Public defence in Computer Science, M.Sc. (Tech) Topi Paananen
Title of the doctoral thesis: Computational methods for Bayesian model assessment
A statistical model is a set of assumptions about how a data sample has been generated. A Bayesian model is a statistical model where probabilities are used to represent uncertainty within the model. When new data is collected, the probability representation of the model can be updated with a process called Bayesian inference. With many models, inference cannot be done exactly, and is instead carried out using computational methods.
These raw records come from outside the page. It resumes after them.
Relaxed crystal structures

TmAgSi (P-62m), relaxed in r2SCAN:
{"group": "P-62m", "cell": {"a": 6.943, "c": 4.134}, "sites": [["Tm", "3f", 0.4188, 0, 0], ["Ag", "3g", 0.7487, 0, 0.5], ["Si", "1a", 0, 0, 0], ["Si", "2d", "1/3", "2/3", 0.5]]}

TmAuIn (P-62m), relaxed in r2SCAN:
{"group": "P-62m", "cell": {"a": 7.685, "c": 3.865}, "sites": [["Tm", "3f", 0.4022, 0, 0], ["In", "3g", 0.7358, 0, 0.5], ["Au", "1a", 0, 0, 0], ["Au", "2d", "1/3", "2/3", 0.5]]}

Tm6FeBi2 (P-62m), relaxed in r2SCAN:
{"group": "P-62m", "cell": {"a": 8.171, "c": 4.146}, "sites": [["Tm", "3f", 0.3912, 0, 0], ["Tm", "3g", 0.7669, 0, 0.5], ["Fe", "1a", 0, 0, 0], ["Bi", "2d", "1/3", "2/3", 0.5]]}

Tm6AuBi2 (P-62m), relaxed in r2SCAN:
{"group": "P-62m", "cell": {"a": 8.253, "c": 4.151}, "sites": [["Tm", "3f", 0.3982, 0, 0], ["Tm", "3g", 0.7575, 0, 0.5], ["Au", "1a", 0, 0, 0], ["Bi", "2d", "1/3", "2/3", 0.5]]}

La3Tm3AuBi2 (P-62m), relaxed in r2SCAN:
{"group": "P-62m", "cell": {"a": 8.422, "c": 4.488}, "sites": [["La", "3f", 0.3931, 0, 0], ["Tm", "3g", 0.7673, 0, 0.5], ["Au", "1a", 0, 0, 0], ["Bi", "2d", "1/3", "2/3", 0.5]]}

TmRhBi (P-62m), relaxed in r2SCAN:
{"group": "P-62m", "cell": {"a": 7.557, "c": 3.922}, "sites": [["Tm", "3f", 0.3977, 0, 0], ["Bi", "3g", 0.732, 0, 0.5], ["Rh", "1a", 0, 0, 0], ["Rh", "2d", "1/3", "2/3", 0.5]]}

Tm6MnBi2 (P-62m), relaxed in r2SCAN:
{"group": "P-62m", "cell": {"a": 8.099, "c": 4.321}, "sites": [["Tm", "3f", 0.3949, 0, 0], ["Tm", "3g", 0.7649, 0, 0.5], ["Mn", "1a", 0, 0, 0], ["Bi", "2d", "1/3", "2/3", 0.5]]}

Nd3Tm3AuBi2 (P-62m), relaxed in r2SCAN:
{"group": "P-62m", "cell": {"a": 8.423, "c": 4.324}, "sites": [["Nd", "3f", 0.4034, 0, 0], ["Tm", "3g", 0.7636, 0, 0.5], ["Au", "1a", 0, 0, 0], ["Bi", "2d", "1/3", "2/3", 0.5]]}

Pr3Tm3AuBi2 (P-62m), relaxed in r2SCAN:
{"group": "P-62m", "cell": {"a": 8.454, "c": 4.358}, "sites": [["Pr", "3f", 0.4036, 0, 0], ["Tm", "3g", 0.7647, 0, 0.5], ["Au", "1a", 0, 0, 0], ["Bi", "2d", "1/3", "2/3", 0.5]]}

Gd3Tm3AuBi2 (P-62m), relaxed in r2SCAN:
{"group": "P-62m", "cell": {"a": 8.348, "c": 4.23}, "sites": [["Gd", "3f", 0.406, 0, 0], ["Tm", "3g", 0.7602, 0, 0.5], ["Au", "1a", 0, 0, 0], ["Bi", "2d", "1/3", "2/3", 0.5]]}

Tm3Lu3AuBi2 (P-62m), relaxed in r2SCAN:
{"group": "P-62m", "cell": {"a": 8.198, "c": 4.161}, "sites": [["Tm", "3f", 0.3973, 0, 0], ["Lu", "3g", 0.7582, 0, 0.5], ["Au", "1a", 0, 0, 0], ["Bi", "2d", "1/3", "2/3", 0.5]]}

Tm3Lu3PtBi2 (P-62m), relaxed in r2SCAN:
{"group": "P-62m", "cell": {"a": 8.2, "c": 4.102}, "sites": [["Tm", "3f", 0.3923, 0, 0], ["Lu", "3g", 0.7617, 0, 0.5], ["Pt", "1a", 0, 0, 0], ["Bi", "2d", "1/3", "2/3", 0.5]]}
Relaxed structures from a DFT study of these cases:
- solid Ga(C17H30N3)(Me)2 (C17H30N3 has SMILES C1CCC(N=C([N-]C2CCCCC2)N2CCCC2)CC1); molecular crystal, 4 formula units per primitive cell, hypothetical packing copied from the Al analogue
- gaseous Ga(C17H30N3)(Me)2 (C17H30N3 has SMILES C1CCC(N=C([N-]C2CCCCC2)N2CCCC2)CC1); 4 formula units per primitive cell, hypothetical packing copied from the Al analogue

They can include metastable forms, forms that only their symmetry keeps from distorting, and reference structures, such as a clean host or a free molecule. Many lattices were held, and may come from another functional.

The crystal (GaC19H36N3), relaxed in rev-vdW-DF2 with the lattice free:
{"group": "Pbcn", "cell": {"a": 18.301, "b": 10.39, "c": 10.035}, "sites": [["C", "4c", 0, 0.0773, 0.75], ["C", "8d", 0.0052, 0.2677, 0.3256], ["C", "8d", 0.036, 0.1335, 0.3524], ["C", "8d", 0.0683, 0.409, 0.6309], ["C", "8d", 0.1248, 0.1197, 0.8391], ["C", "8d", 0.1619, 0.0782, 0.7082], ["C", "8d", 0.1638, 0.2375, 0.8977], ["C", "8d", 0.2182, 0.3257, 0.2839], ["C", "8d", 0.2439, 0.0555, 0.7261], ["C", "8d", 0.2459, 0.2149, 0.9151], ["Ga", "4c", 0, 0.3143, 0.75], ["H", "8d", 0.0233, 0.0979, 0.4533], ["H", "8d", 0.0393, 0.4685, 0.5575], ["H", "8d", 0.0416, 0.3443, 0.3612], ["H", "8d", 0.0478, 0.2795, 0.1235], ["H", "8d", 0.096, 0.1337, 0.3392], ["H", "8d", 0.1023, 0.4743, 0.6913], ["H", "8d", 0.1049, 0.3429, 0.577], ["H", "8d", 0.1312, 0.0403, 0.9125], ["H", "8d", 0.1351, 0.0091, 0.1683], ["H", "8d", 0.1383, 0.2633, 0.9938], ["H", "8d", 0.1528, 0.1554, 0.634], ["H", "8d", 0.1552, 0.3201, 0.83], ["H", "8d", 0.1595, 0.3455, 0.2995], ["H", "8d", 0.2217, 0.2456, 0.2113], ["H", "8d", 0.2279, 0.1971, 0.4545], ["H", "8d", 0.2309, 0.4719, 0.1302], ["H", "8d", 0.2448, 0.3612, 0.4906], ["H", "8d", 0.2475, 0.4732, 0.7945], ["N", "4c", 0, 0.0536, 0.25], ["N", "8d", 0.0475, 0.1513, 0.8202]]}

A free molecule (19 C, 1 Ga, 36 H and 3 N atoms), relaxed in rev-vdW-DF2:
59
pbc="F F F"
H 2.106 -1.766 -1.087
H 1.66 -0.884 -2.575
H -1.935 -1.214 -1.875
H -1.456 -2.67 -0.958
H 1.531 -3.147 -3.397
H 0.91 -3.762 -1.842
H -1.15 -3.493 -3.204
H -0.585 -1.907 -3.794
H 3.158 4.178 -3.516
H 1.833 4.495 -2.382
H -3.187 -3.674 4.016
H -1.949 -2.465 4.4
H 1.069 2.926 -4.16
H 2.403 1.822 -3.79
H 3.935 4.068 -1.12
H 4.147 2.518 -1.947
H -0.996 -4.202 2.891
H -2.283 -3.915 1.71
H -4.092 -1.328 3.844
H -4.166 -2.173 2.29
H 0.117 2.582 -1.863
H 0.289 1.032 -2.706
H 3.155 2.15 0.319
H 1.821 3.257 -0.068
H -0.159 -1.855 2.585
H -0.192 -2.714 1.034
H -3.287 0.146 1.963
H -1.998 -0.159 3.147
H 2.469 0.651 -1.511
H -2.411 -1.648 0.519
H -1.446 3.183 0.073
H -0.359 4.088 1.164
H -1.862 3.382 1.794
H 1.254 0.169 3.26
H 0.056 1.2 4.094
H 1.558 1.913 3.469
N 0.068 -1.182 -1.175
N 0.946 0.749 -0.038
N -0.983 -0.089 0.694
C 1.306 -1.623 -1.831
C -1.104 -1.91 -1.681
C 0.883 -2.91 -2.542
C -0.566 -2.601 -2.937
C 2.526 3.711 -2.742
C -2.574 -2.868 3.581
C 1.711 2.561 -3.34
C 3.384 3.225 -1.57
C -1.661 -3.423 2.483
C -3.469 -1.749 3.038
C 0.86 1.871 -2.269
C 2.53 2.529 -0.507
C -0.835 -2.307 1.835
C -2.638 -0.642 2.384
C 1.726 1.367 -1.102
C -1.736 -1.194 1.274
C -1.03 3.218 1.091
C 0.779 1.162 3.264
C 0.012 -0.211 -0.21
Ga -0.088 1.533 1.524
Relaxed surfaces of Ti2VC3 (Immm)

Miller indices refer to the conventional cell with roughly a = 3.0 Å, b = 4.3 Å, c = 9.1 Å. A slab's termination, or an adsorbate's site, needn't be the most stable one. Unless it was free, the lattice is the bulk crystal's, which may come from another functional.

A (010) slab (15 C, 10 Ti and 5 V atoms), relaxed in r2SCAN:
30
Lattice="3.0135 0 0 0 9.0525 0 0 0 23.2168" pbc="T T F"
C 1.507 1.448 7.332
C 1.507 4.526 7.32
C 1.507 7.605 7.332
Ti 0 3.003 7.413
Ti 0 6.05 7.413
V 0 0 7.553
C 0 0 9.472
Ti 1.507 1.541 9.523
C 0 3.053 9.456
V 1.507 4.526 9.524
C 0 6 9.456
Ti 1.507 7.512 9.523
V 0 0 11.608
C 1.507 1.479 11.608
Ti 0 3.019 11.608
C 1.507 4.526 11.608
Ti 0 6.033 11.608
C 1.507 7.574 11.608
C 0 0 13.745
Ti 1.507 1.541 13.694
V 1.507 4.526 13.692
Ti 1.507 7.512 13.694
C 0 3.053 13.761
C 0 6 13.761
V 0 0 15.663
Ti 0 3.003 15.804
Ti 0 6.05 15.804
C 1.507 1.448 15.885
C 1.507 4.526 15.897
C 1.507 7.605 15.885

A (103) slab (15 C, 10 Ti and 5 V atoms), relaxed in r2SCAN:
30
Lattice="4.2584 0 0 -2.1292 6.3968 0 0 0 23.2798" pbc="T T F"
C 0 2.092 7.329
Ti 0 4.284 7.45
C 2.129 4.31 7.358
C 0 6.392 7.378
Ti 2.129 2.119 7.45
V 2.129 6.386 7.551
Ti 0 2.154 9.543
C 2.129 2.168 9.51
C 0 4.263 9.495
C 2.129 6.377 9.464
Ti 2.129 0.012 9.558
V 2.129 4.236 9.56
Ti 0 0.003 11.645
C 0 2.138 11.64
V 2.129 2.138 11.64
C 2.129 4.245 11.612
Ti 0 4.273 11.635
C 2.129 0.03 11.668
V 2.129 0.04 13.719
Ti 0 2.122 13.736
Ti 2.129 4.264 13.722
C 0 0.013 13.784
C 2.129 2.108 13.77
C 0 4.295 13.816
V 0 4.286 15.729
Ti 2.129 2.157 15.829
Ti 2.129 6.389 15.83
C 2.129 4.281 15.902
C 0 6.362 15.922
C 0 2.184 15.951

Relaxed structures: Ba2HfS4

Biaxial strain was applied to Ba2HfS4 in the (001) plane. Positive strain is tensile. The atoms and the rest of the lattice relaxed, so that the only stress is the imposed one.

Ba2HfS4 (I4/mmm), relaxed in r2SCAN (our DFT code):
{"group": "I4/mmm", "cell": {"a": 4.947, "c": 15.801}, "sites": [["Ba", "4e", 0, 0, 0.3578], ["Hf", "2a", 0, 0, 0], ["S", "4c", 0, 0.5, 0], ["S", "4e", 0, 0, 0.1621]]}

Ba2HfS4 (I4/mmm), -0.75% biaxial strain in the (001) plane, relaxed in r2SCAN (our DFT code):
{"group": "I4/mmm", "cell": {"a": 4.91, "c": 15.866}, "sites": [["Ba", "4e", 0, 0, 0.3573], ["Hf", "2a", 0, 0, 0], ["S", "4c", 0, 0.5, 0], ["S", "4e", 0, 0, 0.162]]}

Ba2HfS4 (I4/mmm), -0.75% biaxial strain in the (001) plane, relaxed in PBEsol (our DFT code):
{"group": "I4/mmm", "cell": {"a": 4.86, "c": 15.615}, "sites": [["Ba", "4e", 0, 0, 0.3581], ["Hf", "2a", 0, 0, 0], ["S", "4c", 0, 0.5, 0], ["S", "4e", 0, 0, 0.1632]]}

Ba2HfS4 (I4/mmm), -0.75% biaxial strain in the (001) plane, relaxed in LDA (VASP):
{"group": "I4/mmm", "cell": {"a": 4.816, "c": 15.48}, "sites": [["Ba", "4e", 0, 0, 0.3582], ["Hf", "2a", 0, 0, 0], ["S", "4c", 0, 0.5, 0], ["S", "4e", 0, 0, 0.1635]]}

Ba2HfS4 (I4/mmm), -1.5% biaxial strain in the (001) plane, relaxed in r2SCAN (our DFT code):
{"group": "I4/mmm", "cell": {"a": 4.873, "c": 15.931}, "sites": [["Ba", "4e", 0, 0, 0.3568], ["Hf", "2a", 0, 0, 0], ["S", "4c", 0, 0.5, 0], ["S", "4e", 0, 0, 0.162]]}

Ba2HfS4 (I4/mmm), -1.5% biaxial strain in the (001) plane, relaxed in PBEsol (our DFT code):
{"group": "I4/mmm", "cell": {"a": 4.823, "c": 15.675}, "sites": [["Ba", "4e", 0, 0, 0.3576], ["Hf", "2a", 0, 0, 0], ["S", "4c", 0, 0.5, 0], ["S", "4e", 0, 0, 0.1631]]}

Ba2HfS4 (I4/mmm), -1.5% biaxial strain in the (001) plane, relaxed in LDA (VASP):
{"group": "I4/mmm", "cell": {"a": 4.78, "c": 15.54}, "sites": [["Ba", "4e", 0, 0, 0.3577], ["Hf", "2a", 0, 0, 0], ["S", "4c", 0, 0.5, 0], ["S", "4e", 0, 0, 0.1634]]}

Ba2HfS4 (I4/mmm), -2.25% biaxial strain in the (001) plane, relaxed in r2SCAN (our DFT code):
{"group": "I4/mmm", "cell": {"a": 4.835, "c": 15.996}, "sites": [["Ba", "4e", 0, 0, 0.3564], ["Hf", "2a", 0, 0, 0], ["S", "4c", 0, 0.5, 0], ["S", "4e", 0, 0, 0.1619]]}

Ba2HfS4 (I4/mmm), -2.25% biaxial strain in the (001) plane, relaxed in PBEsol (our DFT code):
{"group": "I4/mmm", "cell": {"a": 4.786, "c": 15.737}, "sites": [["Ba", "4e", 0, 0, 0.3571], ["Hf", "2a", 0, 0, 0], ["S", "4c", 0, 0.5, 0], ["S", "4e", 0, 0, 0.163]]}

Ba2HfS4 (I4/mmm), -2.25% biaxial strain in the (001) plane, relaxed in LDA (VASP):
{"group": "I4/mmm", "cell": {"a": 4.744, "c": 15.6}, "sites": [["Ba", "4e", 0, 0, 0.3572], ["Hf", "2a", 0, 0, 0], ["S", "4c", 0, 0.5, 0], ["S", "4e", 0, 0, 0.1633]]}

Ba2HfS4 (I4/mmm), -2.25% biaxial strain in the (001) plane, other dimensions held, relaxed in r2SCAN (our DFT code):
{"group": "I4/mmm", "cell": {"a": 4.835, "c": 15.802}, "sites": [["Ba", "4e", 0, 0, 0.3567], ["Hf", "2a", 0, 0, 0], ["S", "4c", 0, 0.5, 0], ["S", "4e", 0, 0, 0.1627]]}

Ba2HfS4 (I4/mmm), -2.25% biaxial strain in the (001) plane, other dimensions held, relaxed in PBEsol (our DFT code):
{"group": "I4/mmm", "cell": {"a": 4.786, "c": 15.554}, "sites": [["Ba", "4e", 0, 0, 0.3575], ["Hf", "2a", 0, 0, 0], ["S", "4c", 0, 0.5, 0], ["S", "4e", 0, 0, 0.1638]]}

Ba2HfS4 (I4/mmm), -2.25% biaxial strain in the (001) plane, other dimensions held, relaxed in LDA (VASP):
{"group": "I4/mmm", "cell": {"a": 4.744, "c": 15.424}, "sites": [["Ba", "4e", 0, 0, 0.3577], ["Hf", "2a", 0, 0, 0], ["S", "4c", 0, 0.5, 0], ["S", "4e", 0, 0, 0.164]]}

Assessing the behaviour and performance of models is essential in statistical modelling. Model assessment is not only useful for comparing or improving models, but also for uncovering the assumptions and limitations underlying the models. Assessment of Bayesian models often requires a series of computationally costly calculations. Thus it is important to find algorithms that are both performant and computationally feasible
The thesis studies several computational tools for evaluating Bayesian models. The first part of the thesis studies and develops model assessment methods using importance sampling algorithms. These techniques are mainly applied to two model assessment tasks, namely leave-one-out cross-validation and sensitivity analysis of priors and likelihoods. The thesis concludes that in certain situations both leave-one-out cross-validation and sensitivity analysis become faster and more accurate when using the studied importance sampling methods.
The second part of the thesis studies the assessment of variable importance in supervised learning. The thesis presents new methods for incorporating the predictive uncertainty of the model in the evaluation of variable importance. Existing variable importance assessment methods are generalized from singular predictions to probability distributions of predictions. The thesis shows that this can lead to a more accurate identification of the important variables.
By making model assessment easier and more effective, the methods studied in the thesis increase trust towards statistical models and their ability to represent real-world phenomena. Algorithms developed in the thesis are implemented in open source statistical software packages that are used by scientists and other practitioners of Bayesian statistics worldwide.
Opponent: Reader Víctor Elvira, University of Edinburgh, England
Custos: Professor Aki Vehtari, Aalto University School of Science, Department of Computer Science
Contact details of the doctoral student: [email protected]
The public defence will be organised on campus (lecture hall A208d Jeti).
The thesis is publicly displayed 10 days before the defence in the publication archive Aaltodoc of Aalto University.